The former Prime Minister insisted that his decision to intervene in Iraq in 2003 was not the cause of the fresh wave of bloodshed. The turmoil across the region has been caused by the Arab Spring, Blair said, which would have swept Saddam from power and caused chaos if Britain and the United States had not intervened in 2003.
He called for air strikes or drone assaults, saying that the Isis fighters posed a threat to British national security. "They are going to pull us into this whether we like it or not," he said.
The claims were met with ridicule from former allies and from MPs who voted against last year's proposed strikes on Syrian President Bashar al-Assad's regime.
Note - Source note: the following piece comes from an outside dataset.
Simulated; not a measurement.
{"formula": "H4B2O4", "space_group": "P2_1/c", "property": "relaxed structure and ground state", "method": {"name": "r²SCAN", "program": "dft", "in_general": "The crystal is relaxed with density functional theory in a plane-wave PAW code, using r²SCAN, a meta-GGA functional, with spin. DFT starts from a learned potential's guess (PET-MAD or PET-OMat) where that lies near the starting structure, and from the starting structure too where the guess goes far. A few collinear magnetic orders are tried wherever a moment survives, and the relaxation keeps the starting symmetry unless such an order lowers it. All this is at 0 K, for perfectly ordered crystals, without zero-point energy, spin–orbit coupling, a Hubbard U or long-range dispersion forces."}, "notes": ["Its formula, as written here, counts as 2 formula units."], "structure": {"cell": {"a": 7.407, "b": 7.648, "c": 7.05, "beta": 116.18}, "sites": [["H", "4e", 0.0643, 0.2025, 0.0612], ["H", "4e", 0.2037, 0.5639, 0.7013], ["H", "4e", 0.3348, 0.6186, 0.343], ["H", "4e", 0.3792, 0.1617, 0.8847], ["B", "4e", 0.0806, 0.5764, 0.0844], ["B", "4e", 0.4237, 0.0824, 0.4242], ["O", "4e", 0.055, 0.7464, 0.5601], ["O", "4e", 0.2458, 0.0565, 0.2472], ["O", "4e", 0.2505, 0.522, 0.256], ["O", "4e", 0.4768, 0.2473, 0.9796]], "relaxed_in": "r²SCAN", "starting_structure": "a measured one from the Crystallography Open Database", "before_relaxation": {"space_group": "P2_1/c", "cell": {"a": 7.409, "b": 7.666, "c": 7.042, "beta": 116.04}, "sites": [["H", "4e", 0.048, 0.211, 0.042], ["H", "4e", 0.208, 0.546, 0.708], ["H", "4e", 0.328, 0.605, 0.334], ["H", "4e", 0.392, 0.176, 0.901], ["B", "4e", 0.08, 0.5763, 0.0839], ["B", "4e", 0.4235, 0.0816, 0.4243], ["O", "4e", 0.0537, 0.7468, 0.5591], ["O", "4e", 0.2462, 0.0551, 0.2479], ["O", "4e", 0.2498, 0.5226, 0.2543], ["O", "4e", 0.4758, 0.2485, 0.9797]]}}, "values": {"volume_Å3_per_atom": 8.96, "density_g_per_cm3": 1.66, "formation_energy_eV_per_atom": -1.422, "cohesive_energy_eV_per_atom": 4.73, "band_gap_eV": 5.2, "least_direct_gap_eV": 5.2, "magnetic_order": "none"}, "measured": ["Measured at an unlisted temperature: a = 7.409 Å, b = 7.666 Å, c = 7.042 Å and β = 116.04° (Baber et al., New Journal of Chemistry, 2003; COD 7050579). The relaxed volume is 0.3% smaller. In the measured cell, the relaxed fractional coordinates put every atom but H within 0.02 Å of its measured place, and every H within 0.16 Å. A measured place of H is often rough, above all where it was found with X-rays, which hardly see H and put it too near the atom that it is bonded to."], "notes_on_the_results": {"notes": ["Relaxed H₄B₂O₄ (its formula unit is taken as H₂BO₂): space group P2_1/c, 40 atoms in the primitive cell, 8.96 Å³ per atom, 1.66 g/cm³", "Neighbours: H1 and H2 have 1 O at 0.98 Å, and face 1 O at 1.78 to 1.79 Å (O–H···O 161 to 162°). H3 and H4 have 1 O at 0.99 Å, and face 1 O at 1.71 to 1.72 Å (O–H···O 166 to 167°). B1 and B2 have 2 O at 1.37 Å (116° apart) and 1 B at 1.72 Å. O1, O2, O3 and O4 have 1 H at 0.98 to 0.99 Å and 1 B at 1.37 Å.", "The strongest bonds, judged by their lengths, form separate H₄B₂O₄ groups, and the shortest contact between those is H–O at 1.71 Å. Between atoms other than H it is O–O at 2.68 Å.", "DFT ends in this structure both from the starting structure and from a learned potential's guess.", "Formation energy: −1.422 eV per atom, from H₂ molecules, α-rhombohedral B (space group R-3m) and O₂ molecules.", "Cohesive energy: 4.73 eV per atom, from free atoms. The elements' own are H 2.34, B 6.19, O 2.84.", "Magnetism: no moments survive from a start with parallel spins.", "Band gap (r²SCAN): 5.20 eV, direct, at Γ. The valence bands are as high at a point near k = (0.04, 0.11, −0.17), to within 0.01 eV. Here k is in the reciprocal axes of the conventional cell."]}, "run_times": {"this_calculation": ["The learned potential PET-MAD, first guess at the structure, which DFT may not use (40 atoms): 18 s on 4 vCPUs (AMD EPYC).", "r²SCAN single point, 2 runs (40 atoms, 36 k-points, spin-polarised): 6 s each on 16 vCPUs (AMD EPYC).", "r²SCAN relaxation, 4 runs (40 atoms): from 5 s (16 k-points, 7 steps) to 10 s (36 k-points, 11 steps) on 16 vCPUs (AMD EPYC), summing to 27 s.", "r²SCAN single point with band energies, 2 runs (40 atoms, 36 k-points): 4 s (bands at 20 k-points) and 8 s (bands at 75 k-points) on 16 vCPUs (AMD EPYC).", "Together these used 15 vCPU-minutes."]}}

Backbench Conservative John Baron who led opposition to the strikes, said Blair's analysis of the crisis was "wrong".
"There is no doubt we went to war in Iraq on a false premise and made grave errors in the immediate aftermath in leaving a power vacuum. A large part of the troubles today can be traced back to that period."
Lord John Prescott, the former Labour deputy prime minister, said: "Put on a white sheet and a red cross and we are back to the Crusades. It is all about religion. In these countries it has gone on for a thousand years."
Former Foreign Secretary Sir Malcolm Rifkind said: "Tony Blair is preoccupied with the assumption that people will say that he, his actions, had at least some part in this."